Aim of the exercise: In the records below, find the line holding "vacancy-ordered double perovskite" and the line holding "According to SevenNet-l3i5". Set down both, with every line between them, exactly.

========================

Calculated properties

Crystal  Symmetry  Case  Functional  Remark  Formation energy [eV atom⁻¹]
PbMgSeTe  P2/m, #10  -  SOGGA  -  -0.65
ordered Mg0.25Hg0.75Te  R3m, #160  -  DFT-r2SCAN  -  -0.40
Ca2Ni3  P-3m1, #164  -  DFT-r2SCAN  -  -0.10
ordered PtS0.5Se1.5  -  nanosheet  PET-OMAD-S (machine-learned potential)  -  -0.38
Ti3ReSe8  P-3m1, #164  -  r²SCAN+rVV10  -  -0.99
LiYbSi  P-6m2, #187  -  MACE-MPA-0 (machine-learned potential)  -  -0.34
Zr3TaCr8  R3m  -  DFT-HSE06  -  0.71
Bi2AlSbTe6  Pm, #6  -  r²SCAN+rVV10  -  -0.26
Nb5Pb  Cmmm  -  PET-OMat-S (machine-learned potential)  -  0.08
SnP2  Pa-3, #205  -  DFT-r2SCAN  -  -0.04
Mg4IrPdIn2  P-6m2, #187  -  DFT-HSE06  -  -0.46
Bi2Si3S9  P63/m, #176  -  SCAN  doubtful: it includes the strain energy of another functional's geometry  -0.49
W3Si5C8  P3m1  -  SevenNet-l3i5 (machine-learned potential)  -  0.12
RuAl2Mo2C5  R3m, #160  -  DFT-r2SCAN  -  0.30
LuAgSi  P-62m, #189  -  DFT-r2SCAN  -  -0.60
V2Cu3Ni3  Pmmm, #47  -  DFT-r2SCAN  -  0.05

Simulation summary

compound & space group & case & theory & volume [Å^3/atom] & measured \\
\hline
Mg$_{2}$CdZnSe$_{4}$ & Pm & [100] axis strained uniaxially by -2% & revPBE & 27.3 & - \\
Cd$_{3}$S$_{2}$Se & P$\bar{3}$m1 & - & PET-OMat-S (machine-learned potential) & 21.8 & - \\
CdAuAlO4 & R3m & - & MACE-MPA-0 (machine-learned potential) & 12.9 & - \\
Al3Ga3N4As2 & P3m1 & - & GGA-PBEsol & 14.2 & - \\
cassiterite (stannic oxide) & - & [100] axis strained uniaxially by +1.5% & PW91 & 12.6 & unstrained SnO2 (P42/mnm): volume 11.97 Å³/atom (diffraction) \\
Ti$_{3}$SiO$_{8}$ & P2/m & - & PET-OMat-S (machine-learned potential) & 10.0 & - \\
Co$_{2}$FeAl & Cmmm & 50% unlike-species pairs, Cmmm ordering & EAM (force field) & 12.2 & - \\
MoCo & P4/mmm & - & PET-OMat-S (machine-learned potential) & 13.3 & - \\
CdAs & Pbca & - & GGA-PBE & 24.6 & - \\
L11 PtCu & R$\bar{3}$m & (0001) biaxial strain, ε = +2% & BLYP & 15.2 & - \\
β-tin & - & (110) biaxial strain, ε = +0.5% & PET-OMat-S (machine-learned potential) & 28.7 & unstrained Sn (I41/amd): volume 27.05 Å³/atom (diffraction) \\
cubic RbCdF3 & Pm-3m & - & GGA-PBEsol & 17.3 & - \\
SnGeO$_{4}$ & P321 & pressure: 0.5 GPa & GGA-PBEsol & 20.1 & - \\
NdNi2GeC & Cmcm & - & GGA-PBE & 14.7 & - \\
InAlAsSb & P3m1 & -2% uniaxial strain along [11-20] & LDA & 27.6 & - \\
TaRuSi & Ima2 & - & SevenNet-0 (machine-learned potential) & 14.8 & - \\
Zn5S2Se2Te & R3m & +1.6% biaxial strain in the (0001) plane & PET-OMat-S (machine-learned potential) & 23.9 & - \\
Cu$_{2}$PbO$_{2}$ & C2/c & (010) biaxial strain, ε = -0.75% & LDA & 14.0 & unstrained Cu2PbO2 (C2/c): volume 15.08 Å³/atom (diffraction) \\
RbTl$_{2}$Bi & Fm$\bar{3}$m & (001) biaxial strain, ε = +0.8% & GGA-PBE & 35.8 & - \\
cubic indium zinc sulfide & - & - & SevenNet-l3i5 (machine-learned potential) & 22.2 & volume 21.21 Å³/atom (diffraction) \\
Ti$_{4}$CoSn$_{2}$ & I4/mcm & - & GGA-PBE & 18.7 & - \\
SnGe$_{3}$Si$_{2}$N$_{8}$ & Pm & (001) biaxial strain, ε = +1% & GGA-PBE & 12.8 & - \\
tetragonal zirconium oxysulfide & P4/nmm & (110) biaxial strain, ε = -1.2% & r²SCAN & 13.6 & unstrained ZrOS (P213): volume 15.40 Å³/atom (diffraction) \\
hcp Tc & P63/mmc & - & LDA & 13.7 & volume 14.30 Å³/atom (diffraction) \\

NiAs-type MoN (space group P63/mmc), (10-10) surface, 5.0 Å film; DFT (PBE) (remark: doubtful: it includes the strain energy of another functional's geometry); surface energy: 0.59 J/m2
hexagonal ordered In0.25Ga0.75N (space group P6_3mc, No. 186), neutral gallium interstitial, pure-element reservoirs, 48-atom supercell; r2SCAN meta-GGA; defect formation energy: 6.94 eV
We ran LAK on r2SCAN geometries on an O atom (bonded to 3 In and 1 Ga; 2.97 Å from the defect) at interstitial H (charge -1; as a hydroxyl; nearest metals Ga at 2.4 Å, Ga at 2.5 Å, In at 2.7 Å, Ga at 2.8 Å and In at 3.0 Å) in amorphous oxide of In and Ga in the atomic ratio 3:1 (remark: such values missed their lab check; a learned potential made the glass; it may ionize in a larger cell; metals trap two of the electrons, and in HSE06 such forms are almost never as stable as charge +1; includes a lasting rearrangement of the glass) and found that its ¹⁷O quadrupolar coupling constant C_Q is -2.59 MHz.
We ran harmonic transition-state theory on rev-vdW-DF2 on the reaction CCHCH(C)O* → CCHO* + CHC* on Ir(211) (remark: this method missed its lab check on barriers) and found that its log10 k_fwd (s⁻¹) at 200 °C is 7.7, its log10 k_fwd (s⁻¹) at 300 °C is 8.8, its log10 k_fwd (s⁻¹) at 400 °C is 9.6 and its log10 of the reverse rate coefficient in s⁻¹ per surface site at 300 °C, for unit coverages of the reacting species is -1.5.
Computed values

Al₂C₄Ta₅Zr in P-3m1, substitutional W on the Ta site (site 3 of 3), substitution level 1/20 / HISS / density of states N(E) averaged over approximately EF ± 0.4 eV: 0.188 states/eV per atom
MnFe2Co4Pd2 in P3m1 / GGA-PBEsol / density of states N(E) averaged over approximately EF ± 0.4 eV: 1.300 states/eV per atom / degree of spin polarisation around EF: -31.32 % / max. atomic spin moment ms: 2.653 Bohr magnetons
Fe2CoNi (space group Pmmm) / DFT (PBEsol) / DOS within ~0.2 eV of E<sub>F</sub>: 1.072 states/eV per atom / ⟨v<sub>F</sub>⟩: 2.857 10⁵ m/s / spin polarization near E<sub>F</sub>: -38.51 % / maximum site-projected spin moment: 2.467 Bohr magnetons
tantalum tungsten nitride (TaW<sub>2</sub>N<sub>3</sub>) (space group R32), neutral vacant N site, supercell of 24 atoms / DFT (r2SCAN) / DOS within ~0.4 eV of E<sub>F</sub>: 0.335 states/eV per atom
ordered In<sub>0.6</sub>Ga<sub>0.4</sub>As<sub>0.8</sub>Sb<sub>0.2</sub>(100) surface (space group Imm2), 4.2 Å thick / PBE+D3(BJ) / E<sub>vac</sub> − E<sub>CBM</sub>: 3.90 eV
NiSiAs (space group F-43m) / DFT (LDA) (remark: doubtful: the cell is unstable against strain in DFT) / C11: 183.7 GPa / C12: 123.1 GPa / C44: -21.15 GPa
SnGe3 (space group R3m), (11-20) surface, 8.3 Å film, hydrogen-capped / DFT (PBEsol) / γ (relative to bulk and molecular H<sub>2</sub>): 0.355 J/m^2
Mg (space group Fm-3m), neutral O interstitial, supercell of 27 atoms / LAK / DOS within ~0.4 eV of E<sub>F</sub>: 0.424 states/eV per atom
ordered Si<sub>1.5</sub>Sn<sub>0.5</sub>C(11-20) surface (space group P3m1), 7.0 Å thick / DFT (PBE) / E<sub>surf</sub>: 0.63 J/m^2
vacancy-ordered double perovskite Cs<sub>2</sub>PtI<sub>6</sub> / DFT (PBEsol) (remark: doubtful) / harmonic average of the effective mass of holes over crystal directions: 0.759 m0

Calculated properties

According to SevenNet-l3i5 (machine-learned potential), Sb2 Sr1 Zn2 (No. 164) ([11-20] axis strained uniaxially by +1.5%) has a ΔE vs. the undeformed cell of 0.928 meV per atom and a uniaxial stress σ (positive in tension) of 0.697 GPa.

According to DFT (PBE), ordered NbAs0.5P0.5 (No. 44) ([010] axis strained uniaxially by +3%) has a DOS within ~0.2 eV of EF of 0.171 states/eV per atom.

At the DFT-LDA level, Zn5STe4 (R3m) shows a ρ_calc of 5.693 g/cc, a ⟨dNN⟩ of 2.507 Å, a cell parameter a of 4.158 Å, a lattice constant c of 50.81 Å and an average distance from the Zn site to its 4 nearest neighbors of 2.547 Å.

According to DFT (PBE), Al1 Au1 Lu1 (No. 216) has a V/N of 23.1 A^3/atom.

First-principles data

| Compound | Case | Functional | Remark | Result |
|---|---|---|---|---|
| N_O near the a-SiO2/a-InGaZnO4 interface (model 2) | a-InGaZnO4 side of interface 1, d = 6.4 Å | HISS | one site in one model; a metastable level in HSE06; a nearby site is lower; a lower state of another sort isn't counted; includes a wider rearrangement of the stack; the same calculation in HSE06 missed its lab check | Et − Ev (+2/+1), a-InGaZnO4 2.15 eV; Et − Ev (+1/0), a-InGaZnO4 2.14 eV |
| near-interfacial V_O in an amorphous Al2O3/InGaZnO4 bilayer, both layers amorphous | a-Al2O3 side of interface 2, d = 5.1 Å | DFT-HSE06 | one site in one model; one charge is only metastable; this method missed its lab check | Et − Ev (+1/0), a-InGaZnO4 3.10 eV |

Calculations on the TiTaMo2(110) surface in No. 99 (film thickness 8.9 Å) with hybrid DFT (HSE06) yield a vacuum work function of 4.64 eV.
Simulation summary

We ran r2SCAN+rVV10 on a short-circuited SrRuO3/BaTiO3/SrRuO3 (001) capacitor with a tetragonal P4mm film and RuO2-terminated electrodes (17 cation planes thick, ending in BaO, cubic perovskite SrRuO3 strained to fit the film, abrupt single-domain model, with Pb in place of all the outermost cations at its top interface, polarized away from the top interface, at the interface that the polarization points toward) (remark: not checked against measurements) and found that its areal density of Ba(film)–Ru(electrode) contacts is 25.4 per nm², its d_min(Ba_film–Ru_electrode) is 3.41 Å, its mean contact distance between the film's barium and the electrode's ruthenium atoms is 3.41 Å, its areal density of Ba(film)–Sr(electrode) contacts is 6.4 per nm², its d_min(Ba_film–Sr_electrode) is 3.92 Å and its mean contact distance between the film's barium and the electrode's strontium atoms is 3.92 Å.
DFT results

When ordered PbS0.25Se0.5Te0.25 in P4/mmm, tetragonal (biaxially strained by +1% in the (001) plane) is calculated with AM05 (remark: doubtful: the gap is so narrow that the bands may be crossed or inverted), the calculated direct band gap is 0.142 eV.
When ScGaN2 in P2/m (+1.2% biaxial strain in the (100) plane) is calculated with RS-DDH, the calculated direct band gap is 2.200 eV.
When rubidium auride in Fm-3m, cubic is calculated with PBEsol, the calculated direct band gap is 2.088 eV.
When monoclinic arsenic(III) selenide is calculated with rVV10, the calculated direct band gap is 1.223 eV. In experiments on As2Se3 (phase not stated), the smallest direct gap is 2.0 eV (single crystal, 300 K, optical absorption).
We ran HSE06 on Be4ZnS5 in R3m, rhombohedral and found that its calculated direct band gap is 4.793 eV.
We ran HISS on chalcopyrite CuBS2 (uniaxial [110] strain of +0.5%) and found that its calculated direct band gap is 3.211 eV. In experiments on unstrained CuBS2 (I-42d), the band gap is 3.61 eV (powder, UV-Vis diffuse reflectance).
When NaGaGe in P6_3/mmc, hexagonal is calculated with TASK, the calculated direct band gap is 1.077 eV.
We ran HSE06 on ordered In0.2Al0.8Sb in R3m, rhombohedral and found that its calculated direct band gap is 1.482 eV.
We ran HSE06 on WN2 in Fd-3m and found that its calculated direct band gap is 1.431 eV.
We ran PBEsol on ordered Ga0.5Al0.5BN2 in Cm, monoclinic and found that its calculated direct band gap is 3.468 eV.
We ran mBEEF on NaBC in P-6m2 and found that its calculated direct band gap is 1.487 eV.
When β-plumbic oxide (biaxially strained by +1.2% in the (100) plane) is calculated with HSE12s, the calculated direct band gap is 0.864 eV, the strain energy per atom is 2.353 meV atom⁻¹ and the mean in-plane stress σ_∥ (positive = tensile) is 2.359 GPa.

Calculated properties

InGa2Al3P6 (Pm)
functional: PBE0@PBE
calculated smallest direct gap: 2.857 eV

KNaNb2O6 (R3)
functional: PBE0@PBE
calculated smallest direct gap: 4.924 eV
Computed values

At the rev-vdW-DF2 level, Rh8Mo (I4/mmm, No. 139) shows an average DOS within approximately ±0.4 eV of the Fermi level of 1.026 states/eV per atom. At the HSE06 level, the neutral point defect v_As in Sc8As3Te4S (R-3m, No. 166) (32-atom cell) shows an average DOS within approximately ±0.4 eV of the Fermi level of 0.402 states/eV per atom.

========================

Written response:
vacancy-ordered double perovskite Cs<sub>2</sub>PtI<sub>6</sub> / DFT (PBEsol) (remark: doubtful) / harmonic average of the effective mass of holes over crystal directions: 0.759 m0

Calculated properties

According to SevenNet-l3i5 (machine-learned potential), Sb2 Sr1 Zn2 (No. 164) ([11-20] axis strained uniaxially by +1.5%) has a ΔE vs. the undeformed cell of 0.928 meV per atom and a uniaxial stress σ (positive in tension) of 0.697 GPa.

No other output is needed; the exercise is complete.